Your objective
Every line below that contains the word "cubic" must be copied.
[[ Information provided, beginning ]]
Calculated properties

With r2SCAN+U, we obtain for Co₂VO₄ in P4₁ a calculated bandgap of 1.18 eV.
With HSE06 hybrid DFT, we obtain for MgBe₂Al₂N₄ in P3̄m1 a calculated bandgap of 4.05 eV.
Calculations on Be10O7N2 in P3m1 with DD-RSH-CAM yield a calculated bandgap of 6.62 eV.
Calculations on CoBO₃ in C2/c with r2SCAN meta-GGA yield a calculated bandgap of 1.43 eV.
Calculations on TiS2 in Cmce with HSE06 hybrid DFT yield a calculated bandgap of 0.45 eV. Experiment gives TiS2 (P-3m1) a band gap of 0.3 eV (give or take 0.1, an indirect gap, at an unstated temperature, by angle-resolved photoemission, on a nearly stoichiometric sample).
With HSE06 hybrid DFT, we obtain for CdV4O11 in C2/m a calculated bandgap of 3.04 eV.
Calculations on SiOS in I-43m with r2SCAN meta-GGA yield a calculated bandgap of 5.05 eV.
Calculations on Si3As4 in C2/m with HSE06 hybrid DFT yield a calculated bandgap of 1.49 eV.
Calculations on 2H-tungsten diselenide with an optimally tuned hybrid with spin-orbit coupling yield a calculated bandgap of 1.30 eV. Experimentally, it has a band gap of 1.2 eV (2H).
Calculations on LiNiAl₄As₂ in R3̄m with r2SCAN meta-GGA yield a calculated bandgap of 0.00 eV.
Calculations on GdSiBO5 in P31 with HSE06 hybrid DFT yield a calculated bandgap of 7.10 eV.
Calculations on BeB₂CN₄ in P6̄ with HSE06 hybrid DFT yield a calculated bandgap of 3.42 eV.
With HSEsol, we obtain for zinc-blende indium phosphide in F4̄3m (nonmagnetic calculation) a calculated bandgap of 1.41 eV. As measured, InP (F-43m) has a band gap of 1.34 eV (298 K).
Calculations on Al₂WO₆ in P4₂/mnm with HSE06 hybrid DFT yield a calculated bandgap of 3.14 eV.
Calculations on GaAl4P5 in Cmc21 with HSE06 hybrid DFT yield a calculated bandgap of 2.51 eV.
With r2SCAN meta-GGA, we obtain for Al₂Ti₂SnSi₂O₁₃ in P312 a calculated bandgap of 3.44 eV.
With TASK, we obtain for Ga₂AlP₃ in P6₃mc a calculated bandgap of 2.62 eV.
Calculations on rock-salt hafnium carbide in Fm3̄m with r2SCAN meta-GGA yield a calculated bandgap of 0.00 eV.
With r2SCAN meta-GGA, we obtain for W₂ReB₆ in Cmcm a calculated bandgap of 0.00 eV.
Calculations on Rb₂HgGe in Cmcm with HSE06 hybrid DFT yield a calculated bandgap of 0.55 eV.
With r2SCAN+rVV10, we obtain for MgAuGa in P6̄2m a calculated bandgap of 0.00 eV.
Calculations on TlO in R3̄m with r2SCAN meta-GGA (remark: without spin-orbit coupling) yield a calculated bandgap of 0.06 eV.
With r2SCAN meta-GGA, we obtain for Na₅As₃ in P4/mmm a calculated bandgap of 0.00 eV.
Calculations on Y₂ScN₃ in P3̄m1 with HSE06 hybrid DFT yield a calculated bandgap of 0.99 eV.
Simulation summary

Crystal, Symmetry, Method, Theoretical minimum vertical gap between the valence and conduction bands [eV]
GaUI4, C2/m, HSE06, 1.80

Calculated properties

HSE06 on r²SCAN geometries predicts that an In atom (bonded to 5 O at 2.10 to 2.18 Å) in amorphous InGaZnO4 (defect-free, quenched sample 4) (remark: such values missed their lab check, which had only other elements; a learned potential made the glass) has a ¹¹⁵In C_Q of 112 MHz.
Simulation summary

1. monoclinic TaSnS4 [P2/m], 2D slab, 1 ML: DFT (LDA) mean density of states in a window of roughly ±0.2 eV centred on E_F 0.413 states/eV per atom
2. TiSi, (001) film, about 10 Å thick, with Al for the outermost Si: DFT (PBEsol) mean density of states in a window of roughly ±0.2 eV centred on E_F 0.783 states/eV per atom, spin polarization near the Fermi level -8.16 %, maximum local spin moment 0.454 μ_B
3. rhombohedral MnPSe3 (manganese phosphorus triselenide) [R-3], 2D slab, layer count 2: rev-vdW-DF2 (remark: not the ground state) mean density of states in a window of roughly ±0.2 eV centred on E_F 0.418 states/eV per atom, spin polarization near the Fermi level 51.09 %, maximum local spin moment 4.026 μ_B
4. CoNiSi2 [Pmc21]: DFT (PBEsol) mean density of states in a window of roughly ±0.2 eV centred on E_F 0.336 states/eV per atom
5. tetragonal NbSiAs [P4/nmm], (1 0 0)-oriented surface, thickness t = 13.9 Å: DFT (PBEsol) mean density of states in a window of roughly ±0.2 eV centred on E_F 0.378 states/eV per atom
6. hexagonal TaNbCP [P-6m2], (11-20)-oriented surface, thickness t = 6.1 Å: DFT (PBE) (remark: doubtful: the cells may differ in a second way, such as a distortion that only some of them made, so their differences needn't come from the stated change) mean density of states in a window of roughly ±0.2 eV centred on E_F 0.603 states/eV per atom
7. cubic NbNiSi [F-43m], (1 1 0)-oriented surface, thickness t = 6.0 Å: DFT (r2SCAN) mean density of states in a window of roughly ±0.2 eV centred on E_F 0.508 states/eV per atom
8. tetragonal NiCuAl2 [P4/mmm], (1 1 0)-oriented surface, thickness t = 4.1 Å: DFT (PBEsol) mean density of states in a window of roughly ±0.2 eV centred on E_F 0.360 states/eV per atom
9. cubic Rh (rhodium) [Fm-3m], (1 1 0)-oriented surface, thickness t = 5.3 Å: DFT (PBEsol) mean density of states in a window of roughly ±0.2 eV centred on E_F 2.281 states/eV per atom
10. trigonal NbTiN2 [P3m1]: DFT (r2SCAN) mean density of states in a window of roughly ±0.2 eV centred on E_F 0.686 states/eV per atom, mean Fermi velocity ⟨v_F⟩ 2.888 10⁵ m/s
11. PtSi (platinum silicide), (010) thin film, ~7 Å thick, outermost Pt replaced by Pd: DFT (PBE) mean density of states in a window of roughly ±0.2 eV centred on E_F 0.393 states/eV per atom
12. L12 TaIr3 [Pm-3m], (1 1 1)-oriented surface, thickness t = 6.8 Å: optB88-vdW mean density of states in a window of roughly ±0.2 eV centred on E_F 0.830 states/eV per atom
[[ Information provided, end ]]
Result of this task
7. cubic NbNiSi [F-43m], (1 1 0)-oriented surface, thickness t = 6.0 Å: DFT (r2SCAN) mean density of states in a window of roughly ±0.2 eV centred on E_F 0.508 states/eV per atom
9. cubic Rh (rhodium) [Fm-3m], (1 1 0)-oriented surface, thickness t = 5.3 Å: DFT (PBEsol) mean density of states in a window of roughly ±0.2 eV centred on E_F 2.281 states/eV per atom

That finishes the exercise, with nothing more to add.